The task:
According to the tea room text, how large was the bank loan used to help set up Roses Tea Rooms?

Provided text:

▬▬▬▬▬▬

Our own little patch came in 2005, in the form of Roses Tea Rooms. Thats right. Two Greek Cypriots (OK so my wife is half English but she is born and bred and raised in Cyprus), opening up a traditional English tea room. Money was desperately short so with a £10,000 bank loan and a lot of hard work between the two of us we turned a little shop in a back street, in a small village in Northern England into a quaint, vintage traditional English tea room with a (Greek) twist! Despite all the odds, all the negativity from well meaning locals about it deemed to fail because of location, size (it was teeny) etc, Roses opened it’s doors in July 2005 to a queue of waiting customers and until the day it closed them, it was turning away people. Against all our expectations Roses became quite the little institution in beautiful Wirral where it is still remembered fondly to this day. Within months of opening it won Tea Guild accreditation and went on to win several local, regional and national awards including a TV spot where my wife came in the top 10 national finalists at the Gary Rhodes ‘local food heroes awards!
So what happened? Well, family happened. We opened the tea rooms with our oldest child being just a 2 year old tot and over those seven years God gifted us two more blessings Vangelis and Areti. It was becoming increasingly obvious that our customers were getting the best of us and our children were getting the worn out, exhausted, grumpy worst of us on top of them basically spending more time away from us in the care of paid or state care givers than at home with their family. This was not living. Becoming parents was and is one of the most precious gifts ever, and time with your children can never be redeemed.

▬▬▬▬▬▬

Data excerpt:
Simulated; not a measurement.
{"formula": "CaGa2Al2", "space_group": "I4/mmm", "property": "Bader charges", "method": {"name": "r²SCAN, with Bader's analysis of the density", "program": "our DFT code", "known_error": "In our tests on over 100 crystals, our DFT code's and VASP's mean charges of an element differed by 0.01 e in the median, and by about 0.3 e at most, in perchlorates, where our DFT code's match a calculation with all the electrons."}, "notes": ["A Bader charge is not an oxidation state: in a salt it's usually smaller, and in an alloy it also counts how the atoms share the space.", "Our own script averages the atoms' charges, and gives any maximum of the density on a bond between two like atoms of a non-metal or metalloid to those atoms.", "Electrons between the atoms, as in an electride, count as an atom's unless the density has a maximum there."], "structure": {"cell": {"a": 4.234, "c": 10.99}, "sites": [["Ca", "2a", 0, 0, 0], ["Ga", "4e", 0, 0, 0.3876], ["Al", "4d", 0, 0.5, 0.25]], "relaxed_in": "r²SCAN", "starting_structure": "a measured one from the Crystallography Open Database"}, "values": {"mean_charges_e": {"Ca": 1.38, "Ga": -1.83, "Al": 1.14}, "mean_basin_volumes_Å3": {"Ca": 14.6, "Ga": 29.3, "Al": 12.6}}, "ground_state": {"method": "r²SCAN", "program": "our DFT code", "energy_above_hull_meV_per_atom": 0, "magnetic_order": "none"}, "run_times": {"this_property": ["Our DFT code, r²SCAN single point with Bader charges (5 atoms, 864 k-points): 10 s on 4 vCPUs (Intel Xeon)."]}}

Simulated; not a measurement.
{"formula": "IOCl", "space_group": "P2_1/c", "property": "band gap", "method": {"name": "HSE06, without phonons or spin–orbit coupling, but for the values that name the coupling", "program": "dft", "known_error": "In our tests on 150 semiconductors to which it gave 1 to 4 eV, HSE06 missed the measured gap by 0.3 eV on average, and was up to about 1 eV too narrow in ionic ones."}, "notes": ["HSE06's band edges were sought on its k-mesh, at points where the ground state's bands lie at or near their edges, and where its own levels pointed to a narrower gap. So a place that symmetry doesn't fix is usually taken from those bands, and is only rough.", "The change that spin–orbit coupling makes to the gap is from HSE06 made self-consistent with it.", "In our tests on 16 gaps under 4 eV, HSE06 with the coupling was 0.2 eV narrower than measured on average, and it can be 1 eV narrower in an ionic crystal.", "Coordinates of k are in the reciprocal axes of the conventional cell."], "structure": {"cell": {"a": 7.796, "b": 4.781, "c": 8.702, "beta": 116.99}, "sites": [["I", "4e", 0.1899, 0.0976, 0.3644], ["Cl", "4e", 0.3904, 0.7414, 0.5838], ["O", "4e", 0.0361, 0.1042, 0.6682]], "relaxed_in": "r²SCAN+rVV10", "starting_structure": "a calculated one from the Alexandria database"}, "values": {"band_gap_eV": 2.54, "gap_type": "indirect", "valence_top_at": "near k = (0.37, 0.45, −0.3)", "conduction_bottom_at": "zone-boundary point k = (0.5, 0, 0)", "least_direct_gap_eV": 2.69, "least_direct_gap_at": "near k = (0.5, 0.21, 0)", "band_gap_with_spin_orbit_eV": 2.3, "least_direct_gap_with_spin_orbit_eV": 2.62}, "ground_state": {"method": "r²SCAN+rVV10", "program": "dft", "energy_above_hull_meV_per_atom": 80, "band_gap_eV": 1.69, "band_gap_with_spin_orbit_eV": 1.5, "magnetic_order": "none"}, "run_times": {"this_property": ["HSE06 single point with band energies, 2 runs (12 atoms): 26 s (18 k-points, bands at 4 k-points) and 40 s (45 k-points, bands at 9 k-points) on 16 vCPUs (Intel Xeon).", "HSE06+SOC single point with band energies (12 atoms, 18 k-points, bands at 4 k-points): 2.2 min on 16 vCPUs (Intel Xeon).", "Together these used 54 vCPU-minutes."]}}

▬▬▬▬▬▬

Response area:
£10,000